RESEARCH CENTERS InTrans, BEC
SPONSORS

Iowa Department of Transportation

Researchers
Principal Investigator
Brent Phares

Bridge Research Engineer, BEC

About the research

The load capacities of U-bolt connections used in Iowa Department of Transportation (DOT) steel overhead sign trusses are not known because they are used in ways that do not match available manufacturer data. Although these U-bolt connections appear to have performed satisfactorily in the past, in recent years there has been a growing safety concern because of the need for overhead sign trusses to support larger signs at greater span lengths.

As indicated by the Office of Bridges and Structures (OBS) at the Iowa DOT, it is imperative to determine if the U-bolt connections have adequate strength to safely perform in the current overhead sign support structures as well as in future ones that will need to resist even greater loads.

In 2015, OBS and the Bridge Engineering Center of the Institute of Transportation at Iowa State University conducted a literature search to determine if any acceptable U-bolt capacity information was available in the form of load test data, computer modeling (i.e., finite-element model) results, or verified engineering formulas. When no useful information was found, OBS distributed a questionnaire pertaining to U-bolt capacities to state DOTs through the AASHTO Subcommittee on Bridges and Structures. Fourteen state DOTs responded to the questionnaire, confirming that little U-bolt load capacity research and theoretical design has been done.

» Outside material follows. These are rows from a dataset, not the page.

crystal	symmetry	case	functional	calculated minimum direct band gap [eV]
TiSiO4	P-3m1	same cell size and shape as GeSiO4	BLYP	3.794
Simulation summary

We ran r2SCAN meta-GGA on tetragonal Na₂O in No. 129 (spin-unpolarized) and found that its V/N is 14 Å3/atom. Experimentally, Na2O (Fm-3m) has a volume of 14.25 Å³/atom (diffraction).

When trigonal VTcCl₆ in No. 162 is calculated with r²SCAN+U, the calculated density is 2.75 g/cm³.

When tetragonal BiSe in No. 82 is calculated with a Pourbaix diagram (r²SCAN+rVV10, with tabulated energies of ions and oxides), the max. dissolved or volatilized atom fraction (O and H not counted, pH 7, E = −0.7 to 0.7 V) is 50 %, the volume ratio of oxygen-containing solid products to the parent phase at its least stable potential between −0.7 and 0.7 V at pH 7 is 0.0 and the largest thermodynamic driving force for aqueous decomposition at pH 7 over the −0.7 to 0.7 V potential window is 0.89 eV atom⁻¹.

We ran r²SCAN+D4 on orthorhombic VS in No. 63 and found that its calculated Eg^dir is 1.29 eV.

We ran GGA-PBE on hexagonal CaAlTiN₃ in No. 186 and found that its enthalpy of formation is -1.3 eV atom⁻¹.

We ran r2SCAN meta-GGA on cubic Pd₃O₄ in No. 223 and found that its largest atomic magnetic moment is 0.11 μB, its volume magnetization μ0M is 0.10 T, its absolute value of the spin polarization at EF is 50 % and its energy of the lowest non-ferromagnetic order relative to the ferromagnetic state is 5 meV per magnetic atom.

When trigonal Y₂O₂(CN₂) in No. 164 is calculated with r2SCAN meta-GGA, the calculated density is 4.26 g/cm³, the energy above the convex hull of competing phases is -66 meV per atom and the atomization energy per atom is 6.84 eV atom⁻¹.

When Pb2InF7 in Cm is calculated with r²SCAN+rVV10, the calculated density is 7.41 g/cm³, the energy above the convex hull of competing phases is 37 meV per atom and the atomization energy per atom is 4.20 eV atom⁻¹.

When tetragonal NH₄Cl in No. 129 is calculated with GGA-PBE, the calculated density is 1.33 g/cm³ and the atomization energy per atom is 3.25 eV atom⁻¹. Experiment gives NH4Cl (solid, Pm-3m) a density of 1.527 g/cm³ (298 K, cubic) and a cohesive energy of 1779.4 kJ/mol (298 K).

When hexagonal CoNiP in No. 189 is calculated with r2SCAN meta-GGA, the calculated density is 7.81 g/cm³, the energy above the convex hull of competing phases is -20 meV per atom, the atomization energy per atom is 4.76 eV atom⁻¹ and the electronic DOS g(EF) is 0.28 per eV per atom.

When Mg3Ta2B10 in P6/mmm is calculated with GGA-PBE, the V/N is 9 Å3/atom.

When rhombohedral Y₂Be₂S in No. 166 is calculated with r2SCAN meta-GGA, the calculated density is 4.05 g/cm³, the atomization energy per atom is 4.71 eV atom⁻¹ and the electronic DOS g(EF) is 0.786 per eV per atom.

First-principles data

Compound & Symmetry & Method & Electronic part of the relative permittivity (ε$_{el}$) \\
\hline
Lu$_2$(CN$_2$)Cl$_4$ & C2/m, no. 12 & DFT-r2SCAN & 2.86 \\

Task: estimate the r2SCAN+D3(BJ) result for a (1 1 0)-oriented AuNaC2 surface (P4/mmm) (film thickness 13.1 Å).
Answer: CBM depth below vacuum 4.08 eV

Q: What does PBEsol+D3 give for a (11-20)-oriented Al2Ga2NP3 surface (P3m1) (film thickness 9.2 Å)?
A: The CBM depth below vacuum is 3.84 eV.

Task: estimate the hybrid DFT (HSE06) result for a (0 1 0)-oriented ZnCdS2 surface (Cm) (film thickness 9.8 Å).
Answer: CBM depth below vacuum 3.69 eV

Task: estimate the HSE06+D3(BJ) result for a sheet of ScOBr (Pmmn) (1 layer).
Answer: CBM depth below vacuum 3.27 eV

Q: What does SOGGA give for a (11-20)-oriented ZnHgCd3S5 surface (R3m) (film thickness 8.1 Å)?
A: The CBM depth below vacuum is 4.33 eV.

Q: What does HISS give for a sheet of CrPS3Te (C2/m) (2 layers)?
A: The CBM depth below vacuum is 4.78 eV.

Task: estimate the DFT (r2SCAN) result for the (010) surface of Cs3NaTe4 (Immm) (12.9 Å film).
Answer: CBM depth below vacuum 2.81 eV

Q: What does DFT-PBEsol give for a (0 1 0)-oriented ZnHgCdSe3 surface (Cm) (film thickness 8.4 Å)?
A: The CBM depth below vacuum is 4.42 eV.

PdTa2S4Se2 (space group Cm), sheet, 1 layer
functional: DFT (PBEsol)
remark: doubtful
vacuum work function: 5.44 eV

triclinic SbI₃Cl₈ (space group P1̄), selenium dopant on a chlorine site (site 2 of 4), 1 in every 24 substituted
functional: PBE+D3
cell spin magnetic moment: 1.002 Bohr magnetons
highest spin magnetic moment among all atomic sites: 0.421 Bohr magnetons

orthorhombic GaAl₂As₃ (space group Imm2), (100) facet, 10.2 Å slab
functional: DFT (PBE)
ionization potential (IP): 5.20 eV

alpha-NiS (space group P6₃/mmc), (112̄0) facet, 3.4 Å slab
functional: DFT (LDA)
DOS near E_F (about ±0.4 eV): 1.033 states/eV per atom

The objective of this research is to develop effective and efficient calculation methodologies to realistically estimate the capacity of the U-bolt connections specified in the actual SOST design standards. To achieve the goal, an experimental program is proposed to load test U-bolt connections of the same dimensional and material properties as used in the actual SOST design standards. A numerical program is also proposed to assist in understanding the actual behaviors and failure modes of the U-bolt connections after the numerical models are validated against the load test data. Based on the experimental and numerical results, simplified empirical formulae will be developed for the purposes of estimating the capacity of U-bolt connections.